I'm not totally against him shooting 3s but if he said he would definitely take the ball inside more I'd be more pleased. I do however already see improvement in his passing and defense which is very encouraging.
I think we're in agreement here, but if the argument for him shooting a lot of long-range twos is that "he pulls his defender from the basket", it should be even better if he's pulling him out to 24 feet instead of 18. Additionally, while he's not Rafer Alston with the ball, he's shown that his handles are more than decent enough to get by most PFs/Cs to the paint/rim. I don't see any downside.
As for the numbers, if he shoots 28% from 3 he gets as many points per shot as his 42% career mark from outside 10'. I have very little doubt that he can hit well above that. He shot 684 shots outside 16' last year (at an eFG% of 42%), or right at 10 shots per game played and 4.2 points per 10 jumpers. Love had 695 shots outside 16', but had an eFG% of 49.6% on them because he shot 505 3's last year at a 37% clip, or ~7 per game.
There are plenty of second- and third-order arguments to be made (farther from o-rebounding, closer to getting back on D on a miss, etc) that we could get into, but I don't really see a downside to him taking a step back 5 times a game or so...or even running some high-P&Rs or ruboffs after the switch where he's taking a 3 over Dame's man, or Dame's blowing by a big with less help able to rotate down.

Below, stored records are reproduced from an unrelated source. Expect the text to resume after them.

Simulation summary

transition-state theory on optB88-vdW//r²SCAN+rVV10 gives the reaction N-H* + SiH2(NEt2)2 → N-SiH2(NEt2)* + HNEt2 (SiH2(NEt2)2 = bis(diethylamino)silane) on a-Si3N4 with an areal density of 4.3 per nm² for NH2 and 4.3 per nm² for NH (2.33 nm² slab cell, gas phase at 10 Pa) (remark: r2SCAN+rVV10 missed its lab check on sticking probabilities; its edge-sharing tetrahedra may be unusually reactive; one patch of a glass that a learned potential made; the slab has a lower form) a log10 of the site-normalized net reaction rate in s⁻¹ at 150 °C, with competing channels neglected of -7.1, a log10 of the site-normalized net reaction rate in s⁻¹ at 250 °C, with competing channels neglected of -6.4, a log10 of the site-normalized net reaction rate in s⁻¹ at 350 °C, with competing channels neglected of -5.9 and a log10 of the site-normalized net reaction rate in s⁻¹ at 450 °C, with competing channels neglected of -5.5.
transition-state theory on HSE06-D3(BJ)//r²SCAN+rVV10 predicts that the reaction [C6H5N]H* + MoO2Cl2 → [C6H5N]MoO2Cl* + HCl at a full inhibitor layer of aniline (bound by aniline → C6H6N* + H*; 1.4 per nm²) on amorphous SiO2 after drying, with exposed, strained Si and a free OH coverage of 1.4 per nm² (1.45 nm² slab cell, gas phase at 10 Pa) (remark: not checked against measurements; one patch of a glass that a learned potential made; the slab has a lower form; with estimated vibrations) has a log10 of the site-normalized net reaction rate in s⁻¹ at 250 °C, with competing channels neglected of -5.8, a log10 of the site-normalized net reaction rate in s⁻¹ at 400 °C, with competing channels neglected of -4.8 and a log10 of the site-normalized net reaction rate in s⁻¹ at 550 °C, with competing channels neglected of -4.1.
transition-state theory on rev-vdW-DF2//r²SCAN+rVV10 predicts that the reaction Hf(NMe2)4 → Hf(NMe2)3* + NMe2* (Hf(NMe2)4 = tetrakis(dimethylamido)hafnium) at a full inhibitor layer of N,N-dimethylaniline (bound by PhNMe2 → C8H10N* + ½ H2; 2.0 per nm²) on bare W(110) (1.48 nm² cell, gas at 10 Pa) (remark: not checked against measurements; from a constrained structure, not a true saddle; the final products' energy is unknown; with estimated vibrations) has a log10 of the site-normalized net reaction rate in s⁻¹ at 150 °C, with competing channels neglected of -33.7, a log10 of the site-normalized net reaction rate in s⁻¹ at 250 °C, with competing channels neglected of -28.6 and a log10 of the site-normalized net reaction rate in s⁻¹ at 350 °C, with competing channels neglected of -25.1.
transition-state theory on rev-vdW-DF2//r²SCAN+rVV10 predicts that the reaction [C4H9O3P]H* + HfCl4 → [C4H9O3P]HfCl3* + HCl at a full inhibitor layer of butylphosphonic acid (bound by BuPO3H2 + OH* → PC4H10O3* + H2O; 5.4 per nm²) on amorphous Al2O3 film surface with an areal OH density of 7.2/nm² (1.11 nm² slab cell, gas phase at 10 Pa) (remark: not checked against measurements; a product has no bond to the surface, and might desorb; from a constrained structure, not a true saddle; one patch of a glass that a learned potential made; other bonds change too; the reference layer relaxed to a lower form; the slab has a lower form; the top may be a constrained point on the way into the layer; with estimated vibrations) has a log10 of the site-normalized net reaction rate in s⁻¹ at 150 °C, with competing channels neglected of -6.4, a log10 of the site-normalized net reaction rate in s⁻¹ at 250 °C, with competing channels neglected of -5.2 and a log10 of the site-normalized net reaction rate in s⁻¹ at 350 °C, with competing channels neglected of -4.3.
transition-state theory on r²SCAN+rVV10 gives the reaction Mo(cht)(CO)3 → Mo(cht)(CO)2* + CO* (Mo(cht)(CO)3 = tricarbonyl(cycloheptatriene)molybdenum) at a full inhibitor layer of acetylacetone (enol) (bound by Hacac → C5H7O2* + ½ H2; 3.3 per nm²) on clean molybdenum (110) surface (1.54 nm² slab cell, gas phase at 10 Pa) (remark: not checked against measurements; from a constrained structure, not a true saddle; the final products' energy is unknown; with estimated vibrations) a log10 of the site-normalized net reaction rate in s⁻¹ at 150 °C, with competing channels neglected of -40.6, a log10 of the site-normalized net reaction rate in s⁻¹ at 250 °C, with competing channels neglected of -33.7 and a log10 of the site-normalized net reaction rate in s⁻¹ at 350 °C, with competing channels neglected of -29.0.
transition-state theory on rev-vdW-DF2//r²SCAN+rVV10 gives the reaction O-H* + Ru(acac)2(CO)2 → O-Ru(acac)(CO)2* + Hacac (Ru(acac)2(CO)2 = bis(acetylacetonato)dicarbonylruthenium) on Cu2O(100) with bridging OH at an areal density of 5.6/nm², standing in for copper's native oxide (1.43 nm² slab cell, gas phase at 10 Pa) (remark: this method missed its lab check on sticking probabilities; a higher saddle may lie on the way; an unconfirmed saddle; from a constrained structure, not a true saddle) a log10 of the site-normalized net reaction rate in s⁻¹ at 150 °C, with competing channels neglected of -8.9, a log10 of the site-normalized net reaction rate in s⁻¹ at 250 °C, with competing channels neglected of -8.0, a log10 of the site-normalized net reaction rate in s⁻¹ at 350 °C, with competing channels neglected of -7.3 and a log10 of the site-normalized net reaction rate in s⁻¹ at 450 °C, with competing channels neglected of -6.8.
transition-state theory on r²SCAN+rVV10 gives the reaction Ru(tmm)(CO)3 → Ru(tmm)(CO)2* + CO (Ru(tmm)(CO)3 = tricarbonyl(trimethylenemethane)ruthenium) at a full inhibitor layer of 3-hexyne (bound by hexyne + H* → C6H11*; 2.5 per nm²) on amorphous HfO2 film surface with an areal OH density of 6.7/nm² (1.19 nm² slab cell, gas phase at 10 Pa) (remark: not checked against measurements; a higher saddle may lie on the way; from a constrained structure, not a true saddle; one patch of a glass that a learned potential made; the separated products may be too high; with estimated vibrations) a log10 of the site-normalized net reaction rate in s⁻¹ at 150 °C, with competing channels neglected of -36.5, a log10 of the site-normalized net reaction rate in s⁻¹ at 250 °C, with competing channels neglected of -29.6 and a log10 of the site-normalized net reaction rate in s⁻¹ at 350 °C, with competing channels neglected of -24.9.
transition-state theory on rev-vdW-DF2//r²SCAN+rVV10 predicts that the reaction HfCp(NMe2)3 → C11H22HfN3* + H* (by C-H scission; HfCp(NMe2)3 = (cyclopentadienyl)tris(dimethylamido)hafnium) at a full inhibitor layer of methanesulfonic acid (bound by MeSO3H → CH3SO3* + ½ H2; 5.7 per nm²), less one molecule per cell, on clean ruthenium (0001) surface (1.57 nm² slab cell, gas phase at 10 Pa) (remark: not checked against measurements; a product has no bond to the surface, and might desorb; assumes that the H is carried off; the inhibitors move aside, over an unknown barrier; with estimated vibrations) has a log10 of the site-normalized net reaction rate in s⁻¹ at 150 °C, with competing channels neglected of -13.5, a log10 of the site-normalized net reaction rate in s⁻¹ at 250 °C, with competing channels neglected of -12.3 and a log10 of the site-normalized net reaction rate in s⁻¹ at 350 °C, with competing channels neglected of -11.4.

On a team with 3-4 really decent 3pt shooters on the floor at one time, that's pretty decent.
For you coaching guys out there, is there enough spacing to run a side P&R where the screening big stays outside? You probably can't have a shooter posted in the same-side corner (so you'd need to swing 2-3 times to get a corner 3), but I seem to remember Love doing this all the time and even guys like Ryan Anderson and Steve Novak pulling it off.